They should stop giving false hope to RCMP officers
IN spite of all the vicious propaganda against Surrey Mayor Doug McCallum and his Safe Surrey Coalition councillors Allison Patton, Laurie Guerra, Mandeep Nagra and Doug Elford as they went ahead with their election commitment to form a Surrey police force to replace the RCMP, they did end up achieving that goal last week when the provincial government gave the City of Surrey the green light to do so.
Unfortunately, those who failed in sabotaging the process to form a municipal police force are still going all out to try and intimidate the provincial government to reverse their decision – something that will not happen.
Sad to say, this is unnecessarily giving RCMP officers in Surrey false hope instead of allowing them to seriously consider their future options, including that of preparing to join the new police department. Such fine talent will surely form the backbone of the Surrey Police Department.
The demand for a referendum on a municipal police force has been pooh-poohed by the Province as only the City can hold a referendum. The Province cannot hold a referendum on a municipal matter.
“And why would the City hold a referendum when they voted unanimously in favour of it?” point out legal experts who note that McCallum ran on the platform that he was going to form his own police force.
They also point out that all councillors voted for the municipal police force just after the election. “When they were voting in favour of it, why didn’t they stop right there and say ‘ok look, let’s have a six-month study about what this is going to cost, how it’s going to be … put three people in charge and come back with a costing and everything else.’ They didn’t do that – they just went ahead and voted for it.”
They add: “And then when they got all the pushback from the RCMP crowd, then all these people split off into different sections.”
Councillors who oppose a municipal police force are Linda Annis, the sole Surrey First candidate, along with those who ditched the Safe Surrey Coalition after winning thanks to McCallum, Jack Hundial, Brenda Locke and Steven Pettigrew.
The legal experts also note: “The City was clearly within its right to ask for their own police force. The Police Act says that any city with a population of more than 5,000 can decide what type of police force they want. And they had the RCMP since 1951. So now they decided – and it’s their legal right to decide this – that we want our own police force.
“And by the way, Surrey is the largest city in Canada without its own police force and governance is the most important thing. By having your own police force, you can govern the police force. You can’t govern the RCMP – all the decisions are made in Ottawa. So that’s a big reason for having your own police force.”

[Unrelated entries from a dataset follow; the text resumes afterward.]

Calculated properties

Q: What does r2SCAN give for Sr8La3Ru3O21 (P1)?
A: The electron mass (along b) is 9.4 m_e.

Task: estimate the r²SCAN+rVV10 result for RbCrP2SeS6 (C2).
Answer: electron mass (along b) 2.2 m_e, electron mass (at 9° from [101]) 10 m_e and electron mass (at 8° from [10−1]) 19 m_e

Task: estimate the r2SCAN result for Ba2Zn7F18 (P-1).
Answer: electron mass (at 26° from a) 0.49 m_e, electron mass (at 14° from the normal to the ac plane) 0.50 m_e and electron mass (at 32° from c) 0.52 m_e

Q: What does r2SCAN give for Y4MgS7 (No. 8)?
A: The electron mass (along b) is 0.34 m_e, the electron mass (at 3° from a) is 0.69 m_e and the electron mass (at 3° from the normal to the ab plane) is 2.9 m_e.

Task: estimate the r²SCAN+U result for CuMn2Fe3(PO4)6 (No. 1).
Answer: electron mass (along b) 1.5 m_e, electron mass (at 16° from the normal to the bc plane) 7.3 m_e and electron mass (at 17° from c) 12 m_e

Q: What does r2SCAN give for BaZrV2O8 (No. 12)?
A: The electron mass (along b) is 0.77 m_e, the electron mass (normal to the bc plane) is 1.1 m_e and the electron mass (along c) is 3.7 m_e.

Q: What does r²SCAN+U give for β-sodium ferrite?
A: The electron mass (along c) is 8.7 m_e, the electron mass (along b) is 21 m_e and the electron mass (along a) is 32 m_e.

Q: What does r2SCAN give for Ag3Mg2F7 (No. 139)?
A: The electron mass (in the ab plane) is 0.51 m_e and the electron mass (along c) is 0.49 m_e.

Task: estimate the r²SCAN+rVV10 result for HgBeTe2 (No. 8).
Answer: electron mass (along c) 0.16 m_e, electron mass (along b) 0.24 m_e and electron mass (normal to the bc plane) 0.51 m_e

Q: What does r²SCAN+rVV10 give for VSeCl (C2/m)?
A: The electron mass (along b) is 2.5 m_e, the electron mass (at 2° from c) is 3.3 m_e and the electron mass (at 2° from the normal to the bc plane) is 30 m_e.

Q: What does r²SCAN+U give for ScCrTeO6 (No. 163)?
A: The electron mass (in the ab plane) is 1.3 m_e and the electron mass (along c) is 1.1 m_e.

Task: estimate the r²SCAN+rVV10 result for SrAu2Br8 (No. 97).
Answer: electron mass (in the ab plane) 0.77 m_e and electron mass (along c) 0.36 m_e

Task: estimate the r²SCAN+rVV10 result for Ba2GaTiS5 (No. 36).
Answer: electron mass (along a) 0.63 m_e, electron mass (along c) 1.4 m_e and electron mass (along b) 3.3 m_e

Q: What does r²SCAN+rVV10 give for SrHgCl6 (P-1)?
A: The electron mass (at 11° from c) is 5.5 m_e, the electron mass (at 8° from [110]) is 7.7 m_e and the electron mass (at 25° from [1−10]) is 30 m_e.

Task: estimate the r²SCAN+rVV10 result for BaCeAgS3 (No. 63).
Answer: electron mass (along a) 0.74 m_e, electron mass (along b) 1.1 m_e and electron mass (along c) 1.5 m_e

Q: What does r²SCAN+U+rVV10 give for chromium tetrafluoride (No. 14)?
A: The electron mass (at 11° from a) is 2.4 m_e, the electron mass (along b) is 16 m_e and the electron mass (at 11° from the normal to the ab plane) is 21 m_e.

Task: estimate the r2SCAN result for titanium(IV) sulfate (No. 146).
Answer: electron mass (in the ab plane) 28 m_e and electron mass (along c) 13 m_e

Q: What does r2SCAN give for PbCdF6 (No. 148)?
A: The electron mass (in the ab plane) is 0.67 m_e and the electron mass (along c) is 0.59 m_e.

Q: What does r²SCAN+U give for CuFe2H2As2O10 (No. 2)?
A: The electron mass (at 4° from [011]) is 6.3 m_e, the electron mass (at 23° from [01−1]) is 11 m_e and the electron mass (at 5° from the normal to the bc plane) is 39 m_e.

Task: estimate the r2SCAN result for RbLiSO3·2H2O (Cm).
Answer: electron mass (at 3° from c) 0.99 m_e, electron mass (along b) 2.2 m_e and electron mass (at 3° from the normal to the bc plane) 4.3 m_e

Q: What does r²SCAN+U give for strontium manganese pyrophosphate (No. 14)?
A: The electron mass (at 21° from [10−1]) is 0.56 m_e and the electron mass (across that direction) is 0.60 m_e.

Task: estimate the r²SCAN+rVV10 result for Cs2LiGeCl5 (No. 36).
Answer: electron mass (along a) 0.36 m_e and electron mass (along c) 5.2 m_e

Q: What does r²SCAN+rVV10 give for C8H6Br4 (No. 2)?
A: The electron mass (at 5° from b) is 1.4 m_e and the electron mass (at 7° from the normal to the bc plane) is 5.9 m_e.

Q: What does r²SCAN+U give for TlNiPdF5 (Imma)?
A: The electron mass (along b) is 1.4 m_e, the electron mass (along c) is 1.5 m_e and the electron mass (along a) is 16 m_e.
DFT results

1. Ti2V5W5 in P3m1: DFT (r2SCAN) plasma frequency 4.63 eV, rms Fermi velocity 3.89 ×10⁵ m/s, resistivity times mean free path 10.1 ×10⁻¹⁶ Ω m², lowest plasma frequency 4.60 eV, highest plasma frequency 4.70 eV, resistivity times mean free path along best axis 10.1 ×10⁻¹⁶ Ω m²
2. CaYCuSi₃ in Fmmm, orthorhombic: DFT (r2SCAN) plasma frequency 3.20 eV, rms Fermi velocity 4.74 ×10⁵ m/s, resistivity times mean free path 24.0 ×10⁻¹⁶ Ω m², lowest plasma frequency 2.52 eV, highest plasma frequency 3.81 eV, resistivity times mean free path along best axis 18.0 ×10⁻¹⁶ Ω m²
3. ZrNiPdAl in P63mc: DFT (r2SCAN) plasma frequency 4.44 eV, rms Fermi velocity 4.10 ×10⁵ m/s, resistivity times mean free path 11.1 ×10⁻¹⁶ Ω m², lowest plasma frequency 3.88 eV, highest plasma frequency 4.69 eV, resistivity times mean free path along best axis 9.93 ×10⁻¹⁶ Ω m²
4. La₂Pt₇ in R3̄m, rhombohedral: DFT (r2SCAN) plasma frequency 2.42 eV, rms Fermi velocity 2.19 ×10⁵ m/s, resistivity times mean free path 21.4 ×10⁻¹⁶ Ω m², lowest plasma frequency 2.18 eV, highest plasma frequency 2.53 eV, resistivity times mean free path along best axis 20.1 ×10⁻¹⁶ Ω m²
5. Ag₂Zn₃Al₇ in P2/m, monoclinic: DFT (r2SCAN) plasma frequency 7.00 eV, rms Fermi velocity 9.91 ×10⁵ m/s, resistivity times mean free path 10.5 ×10⁻¹⁶ Ω m², lowest plasma frequency 6.15 eV, highest plasma frequency 7.65 eV, resistivity times mean free path along best axis 9.32 ×10⁻¹⁶ Ω m²
6. Sr₁₀Si₆F in I4̄2m, tetragonal: DFT (r2SCAN) plasma frequency 1.34 eV, rms Fermi velocity 2.28 ×10⁵ m/s, resistivity times mean free path 70.7 ×10⁻¹⁶ Ω m², lowest plasma frequency 0.44 eV, highest plasma frequency 1.61 eV, resistivity times mean free path along best axis 49.3 ×10⁻¹⁶ Ω m²
7. La₂MgIn in Fm3̄m, cubic: DFT (r2SCAN) plasma frequency 2.27 eV, rms Fermi velocity 2.68 ×10⁵ m/s, resistivity times mean free path 29.2 ×10⁻¹⁶ Ω m²
8. ErCo₄B₄ in P4₂/nmc, tetragonal: DFT (r2SCAN) plasma frequency 2.11 eV, rms Fermi velocity 2.15 ×10⁵ m/s, resistivity times mean free path 27.3 ×10⁻¹⁶ Ω m², lowest plasma frequency 1.31 eV, highest plasma frequency 2.41 eV, resistivity times mean free path along best axis 21.9 ×10⁻¹⁶ Ω m²
9. BaNiCuP₂ in I4̄m2, tetragonal: DFT (r2SCAN) plasma frequency 4.43 eV, rms Fermi velocity 4.92 ×10⁵ m/s, resistivity times mean free path 13.0 ×10⁻¹⁶ Ω m², lowest plasma frequency 2.95 eV, highest plasma frequency 5.01 eV, resistivity times mean free path along best axis 10.2 ×10⁻¹⁶ Ω m²
10. La6IrPt2N in P21/c: DFT (r2SCAN) plasma frequency 1.60 eV, rms Fermi velocity 1.81 ×10⁵ m/s, resistivity times mean free path 38.2 ×10⁻¹⁶ Ω m², lowest plasma frequency 1.45 eV, highest plasma frequency 1.79 eV, resistivity times mean free path along best axis 31.4 ×10⁻¹⁶ Ω m²
11. Ba₅Bi₂P in C2/c, monoclinic: r2SCAN+rVV10 plasma frequency 0.38 eV, rms Fermi velocity 1.94 ×10⁵ m/s, resistivity times mean free path 971 ×10⁻¹⁶ Ω m², lowest plasma frequency 0.30 eV, highest plasma frequency 0.43 eV, resistivity times mean free path along best axis 811 ×10⁻¹⁶ Ω m²
12. ScCo4Al3 in P4/mmm: DFT (r2SCAN) plasma frequency 3.29 eV, rms Fermi velocity 5.37 ×10⁵ m/s, resistivity times mean free path 25.0 ×10⁻¹⁶ Ω m², lowest plasma frequency 2.44 eV, highest plasma frequency 3.65 eV, resistivity times mean free path along best axis 20.8 ×10⁻¹⁶ Ω m²
13. RhCuGa2 in Cmme: DFT (r2SCAN) plasma frequency 2.29 eV, rms Fermi velocity 5.00 ×10⁵ m/s, resistivity times mean free path 53.9 ×10⁻¹⁶ Ω m², lowest plasma frequency 2.12 eV, highest plasma frequency 2.51 eV, resistivity times mean free path along best axis 38.8 ×10⁻¹⁶ Ω m²
14. Sc₃Sb₂Te in Immm, orthorhombic: r2SCAN+rVV10 plasma frequency 3.64 eV, rms Fermi velocity 5.97 ×10⁵ m/s, resistivity times mean free path 22.6 ×10⁻¹⁶ Ω m², lowest plasma frequency 3.46 eV, highest plasma frequency 3.84 eV, resistivity times mean free path along best axis 20.9 ×10⁻¹⁶ Ω m²
15. Sr2AgIn6 in P-3m1: DFT (r2SCAN) plasma frequency 4.90 eV, rms Fermi velocity 7.49 ×10⁵ m/s, resistivity times mean free path 15.9 ×10⁻¹⁶ Ω m², lowest plasma frequency 4.19 eV, highest plasma frequency 5.21 eV, resistivity times mean free path along best axis 14.5 ×10⁻¹⁶ Ω m²
16. Mg₂InSi in P2₁/m, monoclinic: DFT (r2SCAN) plasma frequency 5.02 eV, rms Fermi velocity 8.71 ×10⁵ m/s, resistivity times mean free path 18.1 ×10⁻¹⁶ Ω m², lowest plasma frequency 4.46 eV, highest plasma frequency 5.27 eV, resistivity times mean free path along best axis 16.5 ×10⁻¹⁶ Ω m²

They also explain the process: “When the City said that we want our own police force, they have to go to the Province because the Province is responsible for all the policing in the Province. The Province then has to entertain the application. They can’t say ‘oh, we are not going to give you the opportunity; after all, we like the RCMP.’ They can’t do that. Surrey’s got the right to get their own police force – and they have to pay for it, of course – but it’s their right to do it. So the idea to say ‘well, we want the RCMP by all these petitions and signatures,’ it really doesn’t mean anything after the City has already decided that.”
They also note: “The only authority that can stop the formation of a Surrey police force would be the provincial government, but why would the provincial government overrule the City Council? Can you imagine the fuss on that!”
They also point out that Solicitor General Mike Farnworth has said that he’s been getting all these emails and so on opposing a Surrey municipal police force and add: “He’s said this was Surrey’s decision – we had to comply with it. Period.”
What came as a slap in the face of those who had mounted this fierce campaign to discredit McCallum was a new Research Co. poll in January that showed that the mayor’s approval rating was 50 per cent. The poll also found that the current administration in Surrey has a higher ranking than the previous one on issues such as promoting tourism (from 39% to 64%), dealing with transportation (from 24% to 57%) and enhancing quality of life (from 36% to 68%). The poll shows that Surrey has done a good job on all fronts.
The data was statistically weighted according to Canadian census figures for age and gender – as well as different areas of the city for fairness.